_Exercise aim_
Using the text on the Snape Maltings concert hall, answer these questions, marking each answer with its number:
1. Which architects were commissioned to oversee the conversion of the old agricultural building?
2. To which church was the opera production transferred after the fire?
3. On what date did the Queen return to re-open the Maltings?

In 1965 the expanding Aldeburgh Festival urgently needed a purpose built concert hall. After much searching Benjamin Britten and Peter Pears found a disused maltings at Snape on the River Alde four miles upstream from Aldeburgh. Architects Arup Associates were commissioned to oversee the conversion of the old agricultural building into a state of the art auditorium. The new hall was opened by Her Majesty The Queen in June 1967 (photo right) to universal acclaim, both for its outstanding acoustics and sympathetic conversion.

The opening concert of the 1969 season was an afternoon performance of Schubert's Trout by Britten and the Amadeus Quartet. During the evening fire broke out beneath the stage and quickly spread to the whole hall, resulting in the conflagration described above by an eyewitness, the pianist and accompanist Roger Vignoles. (The quote is from Autograph Books excellent Time & Concord - Aldeburgh Festival Recollections). The fire completely destroyed the roof, stage, seating, and flooring. All that remained of the main building were the structural walls which were damaged but still standing. (The photo to the right shows Britten and Pears standing in the wreckage). As serious as the structural damage was the artistic loss was even greater. Two of the precious instruments used in the Trout were burnt beyond recognition - Britten's own Steinway concert grand, and cellist Adrian Beer's priceless Grancino double-bass. Adrain Beer heart-wrenchingly describes how all he found were "some ashes and metal parts of that lovely instrument." Also totally lost were the costumes for the new production of Idomeneo that was to be premiered by Britten's English Opera Group in the Maltings three days later.

Through superhuman efforts by Britten, Pears and the Festival committee, Idomeno was transferred to a hastily constructed stage in Blythburgh Church. Costumes were borrowed from the London opera houses, and the premiere went ahead to critical acclaim. Of the other eighteen performances in the 1969 Festival only one was lost, the others all took place in alternative venues.

As if all that work was not enough, on the day following the devastating fire Britten and Pears started planning the rebuilding of the gutted Maltings. Miraculously this herculean task was completed for the first concert of the following season. On 2nd June 1970 the Queen returned to re-open the Maltings (and reportedly said she hoped not to be invited back for a third time). The rebuilt hall that rose phoenix-like from the wreckage proved to have acoustics identical to the original. (In fact some claimed the acoustics of the rebuilt auditorium were superior as Britten had authorised subtle changes).

That three week long 1970 season included three performances in the rebuilt hall of Idomeneo. There were also two performaces of a new production of Britten's opera The Rape of Lucretia, and three of the church parable Curlew River. The rebuilt Maltings was also saw venue for the first performance of Shostakovich's Fourteenth Symphony outside Russia. It was conducted by its dedicatee Britten, and performed with the two soloists for whom it was written, Galina Vishnevskaya and Mark Rezhetin. (Photo above is Britten with Rostropovich, Vishnevskaya and Pears). Other Festival concerts included the world premiere of Hans Werner Henze's vivid theatre piece about a runaway Cuban slave, El Cimarron, conducted by the composer, and Dvorak's Requiem directed by Philip Ledger. Composer and guitarist Leo Brouwer continued the Cuban theme with a concert that gave both an overview of the history of the music of his native Cuba, and a parallel account of political developments there.

_Data shown_
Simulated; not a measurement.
{"step": "CH3O* → HCHO* + H*", "face": "Mo(111)", "about": "Part of a network of reactions for the thermal atomic layer deposition of Mo on itself. The slab was cut from the crystal at rev-vdW-DF2's lattice (a = 3.149 Å), and is 9.7 Å thick, with its lowest 50% of atoms held. In rev-vdW-DF2 its surface energy is 8% above that of the lowest face that was tried, (110). In rev-vdW-DF2's tests of this slab with Cl, CO and an adatom, a finer k-mesh than the energies' moved an energy of adsorption by up to 0.03 eV (1.5%), a wider cell (where the site was the same) by 0.010 eV (0.6%), and more held layers by 0.06 eV (3.7%), where the percentages are of those energies' mean size.", "method": "Plane-wave PAW DFT in our DFT code. rev-vdW-DF2 made the structures and vibrations, from starts that learned potentials proposed, and r²SCAN+rVV10, optB88-vdW and RPBE are single points on those structures. optB88-vdW is close kin to rev-vdW-DF2, so their agreement shows little, and RPBE has no dispersion, so it binds large fragments too weakly. A star marks what is adsorbed. Each fragment is alone in its cell on a clean face, where a film that grows is crowded and rough. Energies are electronic, with no zero-point energy unless they say so. The slab is Mo84, with its lowest 42 atoms held, in a cell of 1.20 nm² by 27.5 Å, with a dipole correction. Its k-mesh is 2×2 shifted for structures and 3×3 shifted for energies, which are extrapolated from a Gaussian smearing of 0.2 eV. Each energy had a search for lower electronic states. rev-vdW-DF2's also tested for a magnet, and the other methods have spin only where it found one. Reactants and products are each at their lowest found, and apart, from runs that aren't among those timed here. Atoms count as bonded within 1.22 times the sum of their covalent radii plus 0.1 Å, and hollows of different stacking aren't told apart.", "search": "The learned potential PET-MAD began 18 scans and 40 guesses with the bonds half made, and refined the lowest, which it also tried at 24 other places. Another learned potential climbed from 32 copies of the lowest tops. DFT tried 2 of the lowest paths, and a lower one may exist. Moves between sites and conformers are taken to be faster than the step. One calculator jumped between all these structures, which is the likely cause of any warning on its trajectory's energy.", "known_errors": ["Against 15 barriers of small molecules on Ru, Rh, Ir and NiAl, derived from measurements (three are those of functionals that match molecular beams, one of them RPBE), the mean absolute error was 0.41 eV (46% of the mean size) in rev-vdW-DF2, 0.50 (55%) in r²SCAN+rVV10, 0.35 (39%) in optB88-vdW and 0.16 (18%) in RPBE. On average rev-vdW-DF2 put the 7 from the gas 0.56 eV (77%) too low, the 5 splittings on the surface 0.29 eV (31%) too low and the 3 recombinations 0.28 eV (22%) too high. In rev-vdW-DF2, 29 differences between them of over 0.2 eV (0.87 on average) were 58% off, and 86% had the right sign. So rev-vdW-DF2 missed our pass mark (0.2 eV and 25%, with differences under 50% off and 85% right in sign). RPBE met it. Trends between faces are barely tested. No measured case had a halogen, a precursor or a large ligand, or was on Mo or a silicide.", "A random 162 steps were searched again on PET-MAD alone, about three times as hard and from another seed. In rev-vdW-DF2 its top was over 0.1 eV lower (about 14% of a typical barrier) in 24, and that much higher in 11. Only 10 of the lower ones were converged saddles that lead to the products, and those were at most 0.5 eV lower.", "As a test of the program alone, VASP made r²SCAN+rVV10 single points on the same structures for 83 steps of smaller fragments without spin. Its barriers differed from our DFT code's by a mean 0.003 eV (0.5% of their mean size), and by at most 0.01."], "outcome": "The top is a saddle that was converged on DFT's forces, with a negative curvature along its mode. DFT relaxations from its two sides gave the structures before and after it.", "top_above_the_reactants_eV": {"rev-vdW-DF2": 0.64, "r²SCAN+rVV10": 0.67, "optB88-vdW": 0.74, "RPBE": 0.81, "range": "0.17 eV, 24% of their mean size (0.10 eV without RPBE)"}, "reaction_energy_eV": {"rev-vdW-DF2": -0.14, "r²SCAN+rVV10": -0.19, "optB88-vdW": -0.09, "RPBE": -0.02, "range": "0.17 eV, 155% of their mean size (0.10 eV without RPBE)", "signs": "too near zero to tell"}, "rates": {"about": "By transition-state theory, at kT/h over the highest in free energy of the top and the two sides, with no tunnelling, diffusion or count of equivalent paths. Where two fragments meet, a constant is per site, and is to be multiplied by both coverages. The adsorbate's atoms vibrate harmonically on a rigid slab, with imaginary modes and those under 50 cm⁻¹ raised to that, which understates the entropy of what is loosely bound.", "°C": [200, 300, 400], "forward": {"rev-vdW-DF2_zero_point_change_to_the_top_eV": -0.18, "rev-vdW-DF2_prefactor_over_the_top_at_300_°C_per_s": "8.7e+11", "log10_rate_constant_per_s": {"rev-vdW-DF2": [7.1, 7.9, 8.6], "r²SCAN+rVV10": [6.7, 7.7, 8.3], "optB88-vdW": [6.0, 7.0, 7.8], "RPBE": [5.3, 6.5, 7.3], "range": [1.8, 1.4, 1.3], "range_without_RPBE": [1.1, 0.9, 0.8]}}, "backward": {"rev-vdW-DF2_zero_point_change_to_the_top_eV": -0.02, "rev-vdW-DF2_prefactor_over_the_top_at_300_°C_per_s": "5.0e+12", "log10_rate_constant_per_s": {"rev-vdW-DF2": [4.6, 6.0, 7.0], "r²SCAN+rVV10": [3.7, 5.3, 6.4], "optB88-vdW": [4.0, 5.6, 6.7], "RPBE": [4.0, 5.6, 6.6], "range": [0.9, 0.7, 0.6], "range_without_RPBE": [0.9, 0.7, 0.6]}}}, "in_rev-vdW-DF2": {"apart": {"CH3O*": "O to 2 Mo", "HCHO*": "C to 2 Mo; O to 2 Mo", "H*": "H to 2 Mo"}, "along_the_path": {"before": {"eV_against_the_top_on_the_structures_mesh": -0.63, "parting_C1–H4_Å": 1.11, "bonded": "O to 2 Mo"}, "top": {"eV_against_the_top_on_the_structures_mesh": 0.0, "parting_C1–H4_Å": 1.58, "bonded": "C to 1 Mo; H to 1 Mo; O to 2 Mo"}, "after": {"eV_against_the_top_on_the_structures_mesh": -0.69, "parting_C1–H4_Å": 2.91, "bonded": "C to 2 Mo; H to 3 Mo; O to 2 Mo"}}, "at_the_top": {"bonds_to_the_slab_Å": {"C1–Mo(s)": [2.35], "H4–Mo(s)": [1.85], "O5–Mo(s)": [2.14, 2.14]}, "own_bonds_Å": {"C1–H2": 1.12, "C1–H3": 1.1, "C1–O5": 1.4}, "bader_charge_e": -0.94, "bader_charges_e": {"C1": 0.3, "H2": 0.01, "H3": 0.03, "H4": -0.16, "O5": -1.12}, "work_function_eV": {"clean": 4.27, "with_it": 4.1}, "d_band_centre_of_the_bonded_atoms_when_clean_eV": -0.13, "largest_move_of_a_slab_atom_Å": 0.11, "wavenumbers_cm-1": "1013i 152 223 300 333 378 548 648 934 1119 1152 1367 1483 2772 2959", "structure_Å": "C1 0.00 0.00 1.76; H2 -0.55 0.82 2.28; H3 0.73 -0.44 2.45; H4 1.18 0.20 0.72; O5 -0.89 -0.95 1.26; Mo(s) 0.19 1.63 0.08; Mo(s) -1.56 -0.31 -0.66; Mo(s) -0.61 -2.70 0.06"}}, "run_times": ["a search for a fragment's poses with the learned potential PET-MAD (89 atoms): 257 s on 16 vCPUs (Intel Xeon).", "a search for a step's saddles with the learned potential PET-MAD (89 atoms): 860 s on 16 vCPUs (AMD EPYC).", "rev-vdW-DF2 search for a saddle and its ends in our DFT code, with the learned potential PET-MAD choosing the steps (89 atoms): 2,142 s on 16 vCPUs (Intel Xeon).", "rev-vdW-DF2 relaxation of a slab in our DFT code (84 atoms): 71 s on 16 vCPUs (Intel Xeon).", "rev-vdW-DF2 single point on a slab in our DFT code, with a search for lower electronic states, 2 runs (84 atoms): 73 to 595 s each on 16 vCPUs (AMD EPYC, Intel Xeon).", "r²SCAN+rVV10 single point on a slab in our DFT code, with a search for lower electronic states, 2 runs (84 to 89 atoms): 220 to 274 s each on 16 vCPUs (AMD EPYC).", "optB88-vdW single point on a slab in our DFT code, with a search for lower electronic states, 2 runs (84 to 89 atoms): 70 to 72 s each on 16 vCPUs (AMD EPYC).", "RPBE single point on a slab in our DFT code, with a search for lower electronic states, 2 runs (84 to 89 atoms): 80 to 134 s each on 16 vCPUs (AMD EPYC, Intel Xeon).", "searches for saddles and their ends with a learned potential, and not DFT (89 atoms): 12 s on one shared H100.", "a run of our DFT code that needed more memory (89 atoms): 476 s on 16 vCPUs (AMD EPYC).", "rev-vdW-DF2 single point on a slab in our DFT code, with a search for lower electronic states (89 atoms): 311 s on 32 vCPUs (Intel Xeon).", "rev-vdW-DF2 force constants of an adsorbate by finite differences in our DFT code (89 atoms): 748 s on 16 vCPUs (AMD EPYC)."]}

_Exercise output_
1. Arup Associates
2. Blythburgh Church
3. 2nd June 1970